Machine Learning Notes(10)-Neural Networks Learning

Neural Networks Learning

Cost Fuction

  1. For a neural network like the pic above, the cost function should be like:
    $$
    J(\theta) = \frac {1}{m} \sum\limits_{i=1}^{m}\sum\limits_{k=1}^{K}
    [-y_k^{(i)} log(h_\theta (x^{(i)})_k) - (1 - y_k^{(i)}) log(1 - h_\theta (x^{(i)})_k)]
    $$
  2. In which there are m training data and the output layer has K units. The cost function will sum all the outputs from all the data.
  3. Similarly, the regularization term just sum up the square of all the parameters from all the layers:
    $$
    \frac {\lambda}{2m}
    \sum\limits_{j=1}^{s^{(l)}}
    \sum\limits_{k=2}^{s^{(l+1)}}
    \sum\limits_{l=1}^{n}
    [(\Theta_{jk}^{(l)})^2]
    $$
  4. Note that you should not be regularizing the terms that correspond to the bias. For the matrices here, this corresponds to the first column of each matrix, so k should start from index 2.

Backpropagation Algorithm

  1. In order to use optimization algorithms like gradient descent, we must calculate the derivative of the cost function. First we should calculate $\delta$ for each layer using backpropagation algorithm.
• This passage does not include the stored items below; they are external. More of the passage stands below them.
NiCdSi₂O₆ in #15 by PET-OMat-S (machine-learned potential) => bulk modulus B 96 GPa
rock-salt hafnium(III) nitride in #225, biaxially strained by +3% in the (001) plane, cell otherwise fixed by DFT (PBE) => average DOS within approximately ±0.2 eV of the Fermi level 0.331 states/eV per atom, Fermi-surface average of v_F 10.03 10⁵ m/s, ΔE vs. the undeformed cell 40.15 meV atom⁻¹, avg. in-plane stress (+ = tension) 16.98 GPa
Na3ZnCl5 in I4/mcm by DFT (PBE) => computed band-gap energy 3.70 eV
Ta2Nb3C5 in Immm, -0.75% uniaxial strain along [100] by revPBE => mean atomic volume 11.3 Å^3/atom
ordered AlP₀.₇₅As₀.₂₅ in #160, +4.5% shear deformation between [11̄00] and [0001] by MACE-MPA-0 (machine-learned potential) => ΔE vs. the undeformed cell 5.092 meV atom⁻¹, τ 1.709 GPa
ordered Ga₀.₅Al₀.₅N in #156, +1.2% (0001) biaxial strain by DFT (PBE) => computed band-gap energy 2.49 eV
LuNbO4 in P21 by MACE-MPA-0 (machine-learned potential) => bulk modulus B 179 GPa
AlGa₆Ag₃Gd in #167 by PBE+U => mean atomic volume 19.1 Å^3/atom
NiPtFe₂ in #47, +0.8% (010) biaxial strain by DFT (PBEsol) => average DOS within approximately ±0.2 eV of the Fermi level 0.644 states/eV per atom, Fermi-surface average of v_F 3.921 10⁵ m/s, spin polarization P close to the Fermi level -44.82 %, largest on-site spin moment 2.686 μB, ΔE vs. the undeformed cell 1.529 meV atom⁻¹, avg. in-plane stress (+ = tension) 2.390 GPa
VMnAsSb in #156 by DFT (PBEsol) => average DOS within approximately ±0.2 eV of the Fermi level 0.755 states/eV per atom, Fermi-surface average of v_F 2.124 10⁵ m/s, spin polarization P close to the Fermi level -10.46 %, largest on-site spin moment 2.645 μB
Ni₂NBr in #156, at p = 5 GPa by DFT (PBEsol) => volume change -3.927 %
MoW₂O₉ in #164 by DFT (PBE) => heat of formation -2.05 eV atom⁻¹
VHfS₄ in #166 by DFT (PBEsol) => heat of formation -0.93 eV atom⁻¹
rhombohedral cadmium metatitanate by PBEsol+U => computed band-gap energy 3.01 eV; vs observed: CdTiO3 (R-3): band gap 3.98 eV (film, 125.07 nm, UV-Vis transmission)
In₃P₂As in #156, +2% (0001) biaxial strain by DFT (r2SCAN) => computed minimum direct band gap 0.766 eV
Cu₉CoPt₂ in #123 by PW91 => heat of formation -0.03 eV atom⁻¹
6H-zinc(II) sulfide, -3% (0001) biaxial strain by DFT (PBE) => mean atomic volume 19.3 Å^3/atom; vs observed: unstrained ZnS (10-layer polytype, P63mc): volume 19.76 Å³/atom (diffraction)
Al₅Ni₃CoRu in #38, under uniaxial strain of -3% in the [010] direction by DFT-LDA => average DOS within approximately ±0.2 eV of the Fermi level 0.611 states/eV per atom, largest on-site spin moment 0.000 μB
TaZrHfN₃ in #164 by DFT (PBEsol) => heat of formation -1.69 eV atom⁻¹
PbAg₂AsI in #156 by DFT (PBEsol) => CBM effective mass 0.11 m₀
Co₇Fe in #69, -1% (010) biaxial strain by EAM (force field) => mean atomic volume 11.1 Å^3/atom
CuInP2Se6 in P-31c, -0.75% biaxial strain in the (0001) plane by SevenNet-0+D3(BJ) (machine-learned potential) => mean atomic volume 22.3 Å^3/atom
PbMgO₃ in #161 by DFT (PBE) => computed band-gap energy 1.01 eV
cubic perovskite VPbO₃, magnetic moments reversed on every other (110) plane by DFT (r2SCAN) => net magnetization 0.00 μB per atom
NiFe in #166 by vdW-DF-cx => computed band-gap energy 0.00 eV
alpha-gallia in #167, under uniaxial strain of +1% in the [0001] direction by PET-OMAD-S (machine-learned potential) => mean atomic volume 9.8 Å^3/atom; vs observed: unstrained Ga2O3 (C2/m): volume 10.44 Å³/atom (273 K, diffraction)
willemite-II trisilicon tetranitride, at p = 5 GPa by DFT (PBE) => a 6.447 Å, mass per unit volume 3.478 g cm⁻³, nearest-neighbor distance averaged over all atoms 1.745 Å, distance from nitrogen to the closest atom in its first coordination shell 1.745 Å, longest N–X distance (X = first-shell neighbor) 1.745 Å, volume change -1.897 %; vs observed: Si3N4 (phase not stated) at ambient pressure: density 3.18 g/cm³ (ceramic, >99% pure)
Cr₂CuAgO₄ in #12, +6.75% shear deformation between [100] and [010] by WC+U => largest on-site spin moment 2.684 μB
MoS2, sheet, +1.2% biaxial strain in its plane by RPBE => VBM depth below vacuum 5.65 eV
BaMg2P2 in P-3m1, +1.2% biaxial strain in the (10-10) plane by MACE-MPA-0+D3(BJ) (machine-learned potential) => mean atomic volume 24.5 Å^3/atom
rhombohedral tetraaluminium tricarbide, +3% (0001) biaxial strain by PET-OMAD-S (machine-learned potential) => mean atomic volume 12.1 Å^3/atom; vs observed: unstrained Al4C3 (R-3m): volume 11.42 Å³/atom (diffraction)
cubic barium difluoride, -3% (110) biaxial strain by PW91 => lowest zone-center optical phonon frequency (negative if imaginary) 170.2 cm^-1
DFT results

Within AM05, potassium palladium selenide (K2Pd3Se4) (Fddd) is found to have a calculated band gap of 0.76 eV.
lanthanum gallium indium oxide (La2GaInO6) (P4/mmm) was studied in PBE, where its effective mass of electrons equals 0.70 mₑ.
Within vdW-DF, TiMoSe2Te2 (P-6m2) (+1.6% biaxial strain in the (0001) plane, other dimensions held) is found to have an average DOS within approximately ±0.2 eV of the Fermi level of 0.387 states/eV per atom.
Within PBE, K2Sn2Si2O7 (P-3m1) is found to have an effective mass of electrons of 0.55 mₑ.
Within RPBE+U, SrCu2B2O6 (I4/mcm) (remark: not the ground state; doubtful) is found to have a magnetic moment per atom of 0.18 Bohr magnetons per atom.
Ga3PAs2 (Cm) was studied in PBE, where its shortest As nearest-neighbour distance equals 2.454 Å and its longest As–X distance (X = first-shell neighbor) equals 2.500 Å.
Within r²SCAN, SiSe2 (silicon diselenide) (P3121) is found to have a ρ of 4.005 g/cm3, a ⟨d_NN⟩ of 2.297 Å, a lattice constant a of 6.069 Å, a lattice parameter c of 7.254 Å and a minimum Si–neighbor distance d_min of 2.297 Å. When SiSe2 (phase not stated) is measured, the density is 3.665 g/cm³.
Within optB88-vdW, lutetium titanium oxide (Lu4Ti3O12) (R-3) (-3% biaxial strain in the (0001) plane) (remark: doubtful) is found to have an effective mass of electrons of 1.87 mₑ.
Within optB88-vdW, Li2SbAsO6 (R-3) (R-3 order with 100% unlike pairs) (remark: doubtful: it includes the strain energy of another functional's geometry) is found to have a relative energy E_rel (reference: R3 ordering) of 1.704 meV atom⁻¹.
MgGeO2 (P4/nmm) was studied in rev-vdW-DF2, where its volume per atom equals 15.4 Å³/atom.
KSrCO3F (P-6m2) (-2% biaxial strain in the (0001) plane) was studied in PBEsol, where its calculated band gap equals 4.39 eV. As measured, unstrained KSrCO3F (P-6m2) has an optical gap of 6.36 eV (single crystal, UV transmission cut-off wavelength).
Within PBE, double perovskite Cs2NaScCl6 (Fm-3m) is found to have a Poisson's ratio (Voigt–Reuss–Hill average) of 0.262, a speed of sound (longitudinal, polycrystalline) of 3.342 km s⁻¹, an aggregate shear-wave velocity V_S of 1.897 km s⁻¹ and a Debye characteristic temperature from elastic data of 201.4 K.
Sn4Ge7Si (P3m1) (-0.8% biaxial strain in the (0001) plane) was studied in LDA, where its volume per atom equals 25.2 Å³/atom.
PtS2 (P-3m1) was studied in LDA, where its volume per atom equals 16.5 Å³/atom. When it is measured, the volume is 18.26 Å³/atom (diffraction).
Within PBE+D3(BJ), W4Se7Te (P3m1) (-1.5% biaxial strain in the (0001) plane) is found to have an effective mass of electrons of 0.44 mₑ.
rubidium tin fluoride (RbSnF3) (Pm-3m) was studied in PBEsol, where its ρ equals 4.244 g/cm3, its ⟨d_NN⟩ equals 2.531 Å, its lattice constant a equals 4.675 Å and its Rb-site bond length averaged over the 12 nearest neighbours equals 3.306 Å.
Within rVV10, Ti2NbCo4Al5 intermetallic (Pm) (-0.75% biaxial strain in the (100) plane) is found to have an average DOS within approximately ±0.4 eV of the Fermi level of 0.786 states/eV per atom.
Ti2CN (P-3m1) (+0.75% uniaxial strain along [0001]) was studied in PBE, where its average DOS within approximately ±0.2 eV of the Fermi level equals 0.412 states/eV per atom, its average Fermi velocity equals 3.792 10⁵ m/s, its strain energy E_s equals 0.848 meV atom⁻¹ and its uniaxial stress (+ tensile, − compressive) equals 3.843 GPa.
Within PBEsol, GaAlPAs (Pmm2) (-0.5% biaxial strain in the (001) plane) is found to have a lowest ω_opt(Γ) (< 0 if imaginary) of 59.71 cm^-1, an orientationally averaged electronic relative permittivity ε_r,∞ of 10.46 and a long-wavelength refractive index n_∞ averaged over polarisation directions of 3.233.
Lu2Pt8GaSb (R3m) was studied in PBEsol, where its volume per atom equals 17.6 Å³/atom.
A nanosheet of WSeTe (+6% uniaxial strain along a shortest lattice vector, other dimensions held) was studied in vdW-DF2 (remark: doubtful), where its average DOS within approximately ±0.2 eV of the Fermi level equals 0.184 states/eV per atom.
barium strontium titanium oxide (Ba2SrTi3O9) (Cm) was studied in PBEsol, where its calculated E_g (direct) equals 2.346 eV.
Within CHGNet 0.3.0 (machine-learned potential), SnGe2SiO8 (P-1) (+1% biaxial strain in the (001) plane) is found to have a volume per atom of 10.0 Å³/atom.
TaNb5N6 (Imm2) (-3% uniaxial strain along [001]) was studied in SevenNet-0 (machine-learned potential), where its volume per atom equals 10.9 Å³/atom.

Formula & Space group & System & Theory & Remark & Result & observed \\
\hline
alpha-Mg$_2$C$_3$ & - & (100)-oriented surface, 10.5 Å film & HSE06 & - & calculated lowest direct band-gap energy E$_{dir}$ 2.182 eV & - \\
CoPS & Pmn21 & - & HSE06 & - & calculated lowest direct band-gap energy E$_{dir}$ 1.899 eV & - \\
BaAs3 & P21/c & - & EV93 & - & calculated lowest direct band-gap energy E$_{dir}$ 1.531 eV & - \\
trigonal TlGeSbBr$_6$ & P312, trigonal & (11$\bar{2}$0)-oriented surface, 10.7 Å film & HSE06 & doubtful: the cells may differ in a second way, such as a distortion that only some of them made, so their differences needn't come from the stated change & calculated lowest direct band-gap energy E$_{dir}$ 3.076 eV & - \\
monoclinic magnesium cadmium chloride (MgCd$_2$Cl$_6$) & C2/m, monoclinic & freestanding sheet, 1 layer & rVV10 & - & calculated lowest direct band-gap energy E$_{dir}$ 3.924 eV & - \\
rhombohedral MgSnSi$_2$O$_6$ & R3, rhombohedral & - & HSEsol & - & calculated lowest direct band-gap energy E$_{dir}$ 4.210 eV; reciprocal of the direction-averaged inverse hole effective mass 1.331 m0 & - \\
InSeO3F & #2 & (001) surface, 6.5 Å thick layer & HSE06 & - & calculated lowest direct band-gap energy E$_{dir}$ 5.198 eV & - \\
AgOF & C2/m & (010) surface, 9.6 Å film & r²SCAN & - & calculated lowest direct band-gap energy E$_{dir}$ 0.379 eV & - \\
ScCuOS & R-3m & (11-20) surface, 3.6 Å film & r2SCAN+rVV10 & - & calculated lowest direct band-gap energy E$_{dir}$ 1.503 eV & - \\
orthorhombic Al$_2$BAs$_3$ & Imm2, orthorhombic & (010)-oriented surface, 22.8 Å film & HSE06 & - & calculated lowest direct band-gap energy E$_{dir}$ 1.500 eV & - \\
rhombohedral lithium zinc nitride (Li$_4$ZnN$_2$) & R$\bar{3}$m, rhombohedral & - & GW (G0W0@PBEsol) & - & calculated lowest direct band-gap energy E$_{dir}$ 3.040 eV & - \\
rhombohedral ordered Mg$_{0.8}$Zn$_{0.2}$Se & R3m, rhombohedral & (11$\bar{2}$0)-oriented surface, 8.3 Å film & N12-SX & - & calculated lowest direct band-gap energy E$_{dir}$ 3.606 eV & - \\
Al5P2AsSb2 & Imm2 & (100) surface, 6.1 Å film & HSE06 & - & calculated lowest direct band-gap energy E$_{dir}$ 0.885 eV & - \\
orthorhombic CuPS & Pnma, orthorhombic & - & HSE06 & doubtful & calculated lowest direct band-gap energy E$_{dir}$ 0.722 eV & - \\
orthorhombic Mg$_2$SiO$_4$ & Fddd, orthorhombic & (010)-oriented surface, 9.3 Å film & r²SCAN & - & calculated lowest direct band-gap energy E$_{dir}$ 4.504 eV & bulk Mg2SiO4 (forsterite, Pnma): band gap 8.8 eV \\
tetragonal Ra$_2$TeF$_2$ & I4/mmm, tetragonal & (100)-oriented surface, 4.4 Å film & HSE12s & - & calculated lowest direct band-gap energy E$_{dir}$ 2.238 eV & - \\
MgIn2Se4 & I-42m & - & HSE12 & - & calculated lowest direct band-gap energy E$_{dir}$ 2.304 eV & - \\
tetragonal SrSnS$_2$F & P4/nmm, tetragonal & (100)-oriented surface, 7.8 Å film & HSE06 & - & calculated lowest direct band-gap energy E$_{dir}$ 1.881 eV & - \\
monoclinic Pb$_2$SeO$_4$F$_2$ & C2/c, monoclinic & (001)-oriented surface, 8.3 Å film & HISS & - & calculated lowest direct band-gap energy E$_{dir}$ 5.964 eV & - \\
Sb4S2SeTe3 & Cm & - & HSE06+D3(BJ) & - & calculated lowest direct band-gap energy E$_{dir}$ 0.764 eV; reciprocal of the direction-averaged inverse hole effective mass 0.612 m0 & - \\
orthorhombic IrAsTe & Pca2$_1$, orthorhombic & - & HSE06 & - & calculated lowest direct band-gap energy E$_{dir}$ 1.933 eV & - \\
tetragonal ordered PbSnS$_{1.5}$Se$_{0.5}$ & P4mm, tetragonal & (110)-oriented surface, 11.7 Å film & HSE06 & - & calculated lowest direct band-gap energy E$_{dir}$ 1.817 eV & - \\
orthorhombic thallium tantalum selenide (TlTaSe$_3$) & Pnma, orthorhombic & (001)-oriented surface, 7.4 Å film & HISS & - & calculated lowest direct band-gap energy E$_{dir}$ 1.489 eV & - \\
orthorhombic LiCaBi intermetallic & Pnma, orthorhombic & (100)-oriented surface, 7.7 Å film & HSE06 & - & calculated lowest direct band-gap energy E$_{dir}$ 0.959 eV & - \\
Cd2Hg3Te5 & Imm2 & (100) surface, 4.6 Å film & r²SCAN & - & calculated lowest direct band-gap energy E$_{dir}$ 1.829 eV & - \\
MgHgTe2 & P3m1 & - & r²SCAN & - & calculated lowest direct band-gap energy E$_{dir}$ 0.608 eV & - \\
rhombohedral magnesium tin telluride (MgSn$_4$Te$_5$) & R$\bar{3}$m, rhombohedral & (11$\bar{2}$0)-oriented surface, 6.6 Å film & HSE06 & - & calculated lowest direct band-gap energy E$_{dir}$ 0.332 eV & - \\
monoclinic AsS$_2$ & C2, monoclinic & freestanding sheet, 3 layers & HISS & - & calculated lowest direct band-gap energy E$_{dir}$ 3.614 eV; reciprocal of the direction-averaged inverse hole effective mass 0.581 m0 & - \\
orthorhombic perovskite LuCoO$_3$ & - & - & HSE06 & - & calculated lowest direct band-gap energy E$_{dir}$ 3.225 eV & - \\
monoclinic mercury zinc telluride (Hg$_2$ZnTe$_3$) & Cc, monoclinic & (010)-oriented surface, 20.3 Å film & HSE06 & - & calculated lowest direct band-gap energy E$_{dir}$ 1.058 eV & - \\
trigonal ordered YCuGe$_{0.5}$Sn$_{0.5}$ & P3m1, trigonal & (11$\bar{2}$0)-oriented surface, 4.4 Å film & HISS & - & calculated lowest direct band-gap energy E$_{dir}$ 0.420 eV & - \\
Mg2Cd2HgTe5 & Imm2 & - & MS0 & - & calculated lowest direct band-gap energy E$_{dir}$ 1.291 eV & - \\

Simulation summary

We ran r2SCAN meta-GGA on CsSr2I5 in Cmcm (temperature: 300) and found that its max. principal κ_L (300 K, BTE, r2SCAN) is 0.53 W/m-K, its isotropic average of the lattice thermal conductivity tensor at 300 K without isotopic disorder (phonon Boltzmann equation, r2SCAN meta-GGA) is 0.34 W/m-K, its r2SCAN BTE 4ph share of heat-carrying phonon scattering at T = 300 K is 21.1 %, its phonon mean-free-path at a normalised accumulated thermal conductivity of 0.5 at 300 K (Peierls–Boltzmann equation, r²SCAN) is 5.1 nm, its lattice contribution to the thermal conductivity along a at 300 K (Boltzmann transport, r2SCAN functional) is 0.53 W/m-K and its κ_ph(300 K) parallel to b from the Peierls–Boltzmann equation at the r²SCAN level is 0.18 W/m-K.

We ran r²SCAN+rVV10 on PtGeIrAsS2 in Pca21 and found that its max. principal κ_L (300 K, BTE, r2SCAN) is 29.58 W/m-K.

Measurements on NbO2 (I41/a) find a thermal conductivity of 3 W/(m K) (film, 68 nm, in the basal plane, 295 K, time-domain thermoreflectance). When NbO2 in P21/c (temperature: 300) is calculated with r2SCAN meta-GGA, the max. principal κ_L (300 K, BTE, r2SCAN) is 11.18 W/m-K, the isotropic average of the lattice thermal conductivity tensor at 300 K without isotopic disorder (phonon Boltzmann equation, r2SCAN meta-GGA) is 9.19 W/m-K, the r2SCAN BTE 4ph share of heat-carrying phonon scattering at T = 300 K is 3.4 %, the phonon mean-free-path at a normalised accumulated thermal conductivity of 0.5 at 300 K (Peierls–Boltzmann equation, r²SCAN) is 26.4 nm, the lattice contribution to the thermal conductivity along a at 300 K (Boltzmann transport, r2SCAN functional) is 11.17 W/m-K and the κ_ph(300 K) parallel to b from the Peierls–Boltzmann equation at the r²SCAN level is 7.94 W/m-K.

When ZnGa2GeAs4 in I-42m (temperature: 300) is calculated with r²SCAN+rVV10, the max. principal κ_L (300 K, BTE, r2SCAN) is 27.13 W/m-K, the isotropic average of the lattice thermal conductivity tensor at 300 K without isotopic disorder (phonon Boltzmann equation, r2SCAN meta-GGA) is 27.81 W/m-K, the r2SCAN BTE 4ph share of heat-carrying phonon scattering at T = 300 K is 9.4 %, the phonon mean-free-path at a normalised accumulated thermal conductivity of 0.5 at 300 K (Peierls–Boltzmann equation, r²SCAN) is 240.1 nm, the lattice contribution to the thermal conductivity along a at 300 K (Boltzmann transport, r2SCAN functional) is 27.04 W/m-K and the κ_ph(300 K) parallel to b from the Peierls–Boltzmann equation at the r²SCAN level is 27.04 W/m-K.

When LaCuO2 in P63/mmc (temperature: 300) is calculated with r2SCAN meta-GGA, the max. principal κ_L (300 K, BTE, r2SCAN) is 15.44 W/m-K, the isotropic average of the lattice thermal conductivity tensor at 300 K without isotopic disorder (phonon Boltzmann equation, r2SCAN meta-GGA) is 13.68 W/m-K, the r2SCAN BTE 4ph share of heat-carrying phonon scattering at T = 300 K is 14.6 %, the phonon mean-free-path at a normalised accumulated thermal conductivity of 0.5 at 300 K (Peierls–Boltzmann equation, r²SCAN) is 121.6 nm, the lattice contribution to the thermal conductivity along a at 300 K (Boltzmann transport, r2SCAN functional) is 12.73 W/m-K and the κ_ph(300 K) parallel to b from the Peierls–Boltzmann equation at the r²SCAN level is 12.73 W/m-K.

When RhAsSe in P213 (temperature: 300) is calculated with r2SCAN meta-GGA, the max. principal κ_L (300 K, BTE, r2SCAN) is 26.61 W/m-K, the isotropic average of the lattice thermal conductivity tensor at 300 K without isotopic disorder (phonon Boltzmann equation, r2SCAN meta-GGA) is 28.65 W/m-K, the r2SCAN BTE 4ph share of heat-carrying phonon scattering at T = 300 K is 4.6 %, the phonon mean-free-path at a normalised accumulated thermal conductivity of 0.5 at 300 K (Peierls–Boltzmann equation, r²SCAN) is 67.6 nm, the lattice contribution to the thermal conductivity along a at 300 K (Boltzmann transport, r2SCAN functional) is 26.61 W/m-K and the κ_ph(300 K) parallel to b from the Peierls–Boltzmann equation at the r²SCAN level is 26.61 W/m-K.

When GaAl4As5 in P3m1 (temperature: 300) is calculated with r²SCAN+rVV10, the max. principal κ_L (300 K, BTE, r2SCAN) is 53.97 W/m-K, the isotropic average of the lattice thermal conductivity tensor at 300 K without isotopic disorder (phonon Boltzmann equation, r2SCAN meta-GGA) is 46.19 W/m-K, the r2SCAN BTE 4ph share of heat-carrying phonon scattering at T = 300 K is 12.1 %, the phonon mean-free-path at a normalised accumulated thermal conductivity of 0.5 at 300 K (Peierls–Boltzmann equation, r²SCAN) is 193.2 nm, the lattice contribution to the thermal conductivity along a at 300 K (Boltzmann transport, r2SCAN functional) is 53.97 W/m-K and the κ_ph(300 K) parallel to b from the Peierls–Boltzmann equation at the r²SCAN level is 53.97 W/m-K.

We ran r2SCAN meta-GGA on CsBaSb in P-62m and found that its max. principal κ_L (300 K, BTE, r2SCAN) is 0.67 W/m-K.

From $layer_l$ to $layer_{l+1}$, we have:
    $$
    \delta^{(output)} = a^{(output)} - y
    \\
    \delta^{(l)} = [\Theta^{(l)}]^T \delta^{(l+1)} .* g’(z^{(l)})
    $$
  2. For sigmoid function, $g’(z) = g(z)(1-g(z))$
  3. Then we have the derivative:
    $$
    \frac {\partial}{\partial \Theta_{ij}^{(l)}} J(\Theta) = a_j^{(l)} \delta_i^{(l+1)} \\
    \Delta^{(l)} = \delta^{(l+1)} (a^{(l)})^T
    $$
  4. Instead of calculate the $\Delta$ for all the training data, we could sum up all the inputs independantly, like:
    $$
    \begin{align}
    & \text{From i = 1 to m, do:} \\
    && \Delta^{(l)} += \delta^{(l+1)} (a^{(l)})^T \\
    & \text{Then we have:} \\
    && \frac {\partial}{\partial \Theta_{ij}^{(l)}} J(\Theta) = \frac {1}{m} \Delta_{ij}^{(l)}
    \end{align}
    $$
    • (This step is the main step for mapreduce, see Large Scale Machine Learning)
  5. Then add regularzation term for partial derivative, we have:
    $$
    \frac {\partial}{\partial \Theta_{ij}^{(l)}} J(\Theta) = \frac {1}{m} \Delta_{ij}^{(l)} + \frac {\lambda}{m} \Theta_{ij}^{(l)}
    $$
  6. Finally, using $J(\Theta)$ and $\frac {\partial}{\partial \Theta_{ij}^{(l)}} J(\Theta)$, we could minimize the cost function using gradient descent as well as other optimization algorithms.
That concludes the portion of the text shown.